> **Aim of the exercise**: According to the email thread about user-copy faults and the "stac" instruction, which tool would statically find all the places where a STAC needs to be added?

> **Page extract**:
On Fri, Jul 3, 2020 at 2:10 PM Linus Torvalds
<torvalds@...ux-foundation.org> wrote:
>
> On Fri, Jul 3, 2020 at 2:02 PM Al Viro <viro@...iv.linux.org.uk> wrote:
> >
> > Actually, for more serious problem consider arch/x86/lib/copy_user_64.S
>
> What? No.
>
> > In case of an unhandled fault on attempt to read an (unaligned) word,
> > the damn thing falls back to this:
> > SYM_CODE_START_LOCAL(.Lcopy_user_handle_tail)
> >         movl %edx,%ecx
> > 1:      rep movsb
> > 2:      mov %ecx,%eax
> >         ASM_CLAC
> >         ret
> >
> >         _ASM_EXTABLE_UA(1b, 2b)
> > SYM_CODE_END(.Lcopy_user_handle_tail)
>
> In the case of "we did an unaligned word at the end of a page, we took
> a fault, and now we have to start all over", the _least_ of our
> problems is that part of "starting over" would now imply doing a
> "stac" again.
>
> Yeah, the "stac" instruction isn't hugely fast, and serializes the
> pipeline, so it's a nasty 20 cycles or something.
>
> But for chissake, this
>  (a) happens approximately never
>  (b) is after a fault that took a thousand cycles
>
> so the trivial thing to do is to just say "yeah, you need to add the
> STAC when your optimistic thing failed and you have to fall back to
> the byte-at-a-time tail case".
>
> It's particularly trivial since objtool would statically find all
> these places, since it would warn about the ASM_CLAC without a STAC
> (that's assuming Josh's patch, of course).
>

I still feel like the ex_handler-automatically-does-CLAC thing is an
optimization that isn't worth it.  Once we pull our heads out of the
giant pile of macros and inlined functions, we're talking about
changing:

stac
1: mov something, somewhere
2: clac
... exception table entry pointing to 2 ...

to

stac
1: mov something, somewhere
clac
2:
... exception table entry pointing to 2 ...

Now maybe the pattern:

if (get_user(...))
  goto bad;

gets a bit improved because we don't need to emit a fixup that does
clac; jmp.  But on the flip side, the jump folding pattern looks
better like this:

unsafe_uaccess_begin();
if (unsafe_get_user(...))
  goto fail;
if (unsafe_get_user(...))
  goto fail;
unsafe_uaccess_end();

fail:
  unsafe_uaccess_end();

than like:

unsafe_uaccess_begin();
if (unsafe_get_user(...))
  goto fail;
if (unsafe_get_user(...))
  goto fail;
unsafe_uaccess_end();

fail:
  /* not unsafe_uaccess_end(); because unsafe_get_user() has
conditional-CLAC semantics */

And we really really do not want to ever see this:

int err;
unsafe_uaccess_begin();
err = unsafe_get_user(...);
if (err == 0)

> **Records**:
First-principles data

At the LDA level, In4AlGaSe3S3 (Cm) (at 1.5 GPa) shows a conduction-band effective mass of 0.28 mₑ.
At the SCAN level, FeTe (Fm-3m) (remark: not the ground state) shows a magnetization M of 1.65 μB/atom.
At the PET-OMat-S (machine-learned potential) level, GaBP2 (P3m1) shows a heat of formation of -0.14 eV per atom.
At the PET-OMat-S (machine-learned potential) level, CoMnTe2S2 (Pm) (+2.4% biaxial strain in the (001) plane) shows an elastic strain energy of 13.28 meV per atom and an average in-plane stress (σ_xx + σ_yy)/2 (tensile > 0) of 4.488 GPa.
According to GFN1-xTB (tight binding), ordered GaP0.6As0.4 (R3m) has a Voigt–Reuss–Hill shear modulus of 35.17 GPa, a VRH Young's modulus of 89.14 GPa, an elastic modulus C11 of 116.3 GPa, an elastic modulus C12 of 41.08 GPa, an elastic modulus C13 of 33.73 GPa and an elastic modulus C33 of 124.8 GPa.
According to r2SCAN, FeSrCO2 (P4/mmm) has an electronic DOS in a window of about ±0.2 eV centered on the Fermi energy of 0.240 states/eV per atom, a spin polarization P close to the Fermi level of 13.68 % and a maximum local spin moment of 2.778 Bohr magnetons.
At the HSE06 level, FeBaO3 (Pm-3m) (+1.5% shear strain between [001] and [110]) shows a magnetization M of 0.80 μB/atom. In the lab, unstrained FeBaO3 (cubic perovskite, Pm-3m) shows a saturation moment per atom of 0.7 μB (powder, in a saturating field, magnetisation).
According to LDA, a sheet of BiSbSe3 (+2% biaxial strain in its plane) has a lowest zone-centre optic mode frequency (negative when imaginary) of 48.38 cm-1.
According to PBE0, BiAgPCl (Pmn21) (+1.5% uniaxial strain along [100], other dimensions held) has a calculated direct band gap of 1.568 eV.
According to MACE-MPA-0 (machine-learned potential), Co11Rh (Pmm2) has a Voigt–Reuss–Hill shear modulus of 94.17 GPa, a VRH Young's modulus of 244.5 GPa, a Poisson's ratio from the Hill-averaged bulk and shear moduli of 0.298, a longitudinal sound speed in the polycrystalline material of 5.957 km s⁻¹, a polycrystalline transverse sound velocity of 3.194 km s⁻¹ and an elastic-constant Debye temperature T_D of 473.8 K.
At the LDA level, GeSc2Se2Te2 (I-4m2) (+1.6% biaxial strain in the (001) plane) shows a cell volume per atom of 25.7 Å³/atom.
At the PBEsol level, tetragonal TiPbO3 shows a cell volume per atom of 12.6 Å³/atom. In experiments on it, the volume is 12.66 Å³/atom (90 K, diffraction).
According to GW (G0W0 from PBE), AlSb (+2% biaxial strain in the (001) plane) has a calculated energy gap of 1.40 eV. When unstrained AlSb (zincblende, F-43m) is measured, the band gap is 1.6 eV (0 K).
At the LDA (VWN) level, a sheet of VReS4 (+2% biaxial strain in its plane) shows a calculated energy gap of 0.74 eV.
At the PBEsol level, ZnMoTa2 (Fm-3m) shows a cell volume per atom of 16.1 Å³/atom.
At the r2SCAN level, BiMgCs (P4/nmm) shows a D_calc of 5.239 g/cm3, a nearest-neighbor distance averaged over all atoms of 3.306 Å, an a of 5.036 Å, a lattice parameter c of 9.153 Å and an average nearest-neighbor distance at the 9-coordinate Cs site of 4.021 Å.
According to r2SCAN, In2B3N3P2 (Cm) has a calculated energy gap of 0.91 eV.
At the rev-vdW-DF2 level, a 2D sheet of TaS2 shows an electronic DOS in a window of about ±0.2 eV centered on the Fermi energy of 0.760 states/eV per atom and an average in-plane Young's modulus of the sheet of 105.5 N/m.
According to r2SCAN, VNb2TaO10 (Pm) (+2% uniaxial strain along [010], other dimensions held) has a nearest-neighbor distance averaged over all atoms of 1.834 Å, a minimum first-shell distance around V of 1.600 Å and a maximum distance from V to its first-shell neighbors of 2.024 Å.
At the WC level, Pd10HfCa (P6/mmm) shows an electronic DOS in a window of about ±0.4 eV centered on the Fermi energy of 0.751 states/eV per atom.
According to rVV10, SnSO4 (Pnma) (at 3 GPa) has a calculated direct band gap of 3.835 eV.
According to PET-OMat-S (machine-learned potential), Al5Cu4Au (C2/m) has a lowest zone-centre optic mode frequency (negative when imaginary) of 73.23 cm-1.
At the PET-MAD-S 1.6+D3(BJ) (machine-learned potential) level, WS2 (P63/mmc) (+2.4% biaxial strain in the (0001) plane, other dimensions held) shows an elastic strain energy of 21.39 meV per atom and an average in-plane stress (σ_xx + σ_yy)/2 (tensile > 0) of 7.680 GPa.
At the PBEsol level, WTiCS (P-6m2) (on the lattice of TiWNS) shows an electronic DOS in a window of about ±0.2 eV centered on the Fermi energy of 0.419 states/eV per atom.
At the PBE level, phenacite-type Ge3N4 (+3% biaxial strain in the (0001) plane) (remark: doubtful) shows a mean high-frequency relative permittivity of 5.612 and a directionally averaged long-wavelength refractive index of 2.369. In experiments on unstrained Ge3N4 (Fd-3m), the refractive index is 2.4 (Brillouin scattering combined with laser ultrasonics).
According to PBEsol, Y2O2Se (I4/mmm) has a bulk modulus B_0 of 90 GPa.
At the LDA level, hP12-WB2 (P63/mmc) shows a cell volume per atom of 8.9 Å³/atom. In the lab, WB2 (P63/mmc) shows a volume of 8.91 Å³/atom (diffraction).
According to PBEsol, NbTiHf2N4 (R3m) (-1% biaxial strain in the (0001) plane) has a strain perpendicular to the (0001) plane of 0.904 %.
According to r2SCAN, V5ZrCN5 (P3m1) (+1% biaxial strain in the (0001) plane) has an a of 2.876 Å, a lattice parameter c of 15.61 Å, a D_calc of 6.355 g/cm3, a nearest-neighbor distance averaged over all atoms of 2.077 Å, a minimum first-shell distance around N of 2.048 Å and a maximum distance from N to its first-shell neighbors of 2.491 Å.
According to r2SCAN, In9Co2K (P6/mmm) (at 1 GPa) has an electronic DOS in a window of about ±0.4 eV centered on the Fermi energy of 0.278 states/eV per atom.
According to MACE-MPA-0 (machine-learned potential), SnPb2S2Se (Imm2) (-1.5% biaxial strain in the (001) plane) has an elastic strain energy of 3.137 meV per atom and an average in-plane stress (σ_xx + σ_yy)/2 (tensile > 0) of -1.223 GPa.
At the HSE06 level, AlY2N3 (Immm) shows a calculated direct band gap of 2.302 eV.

> **Answer space**: objtool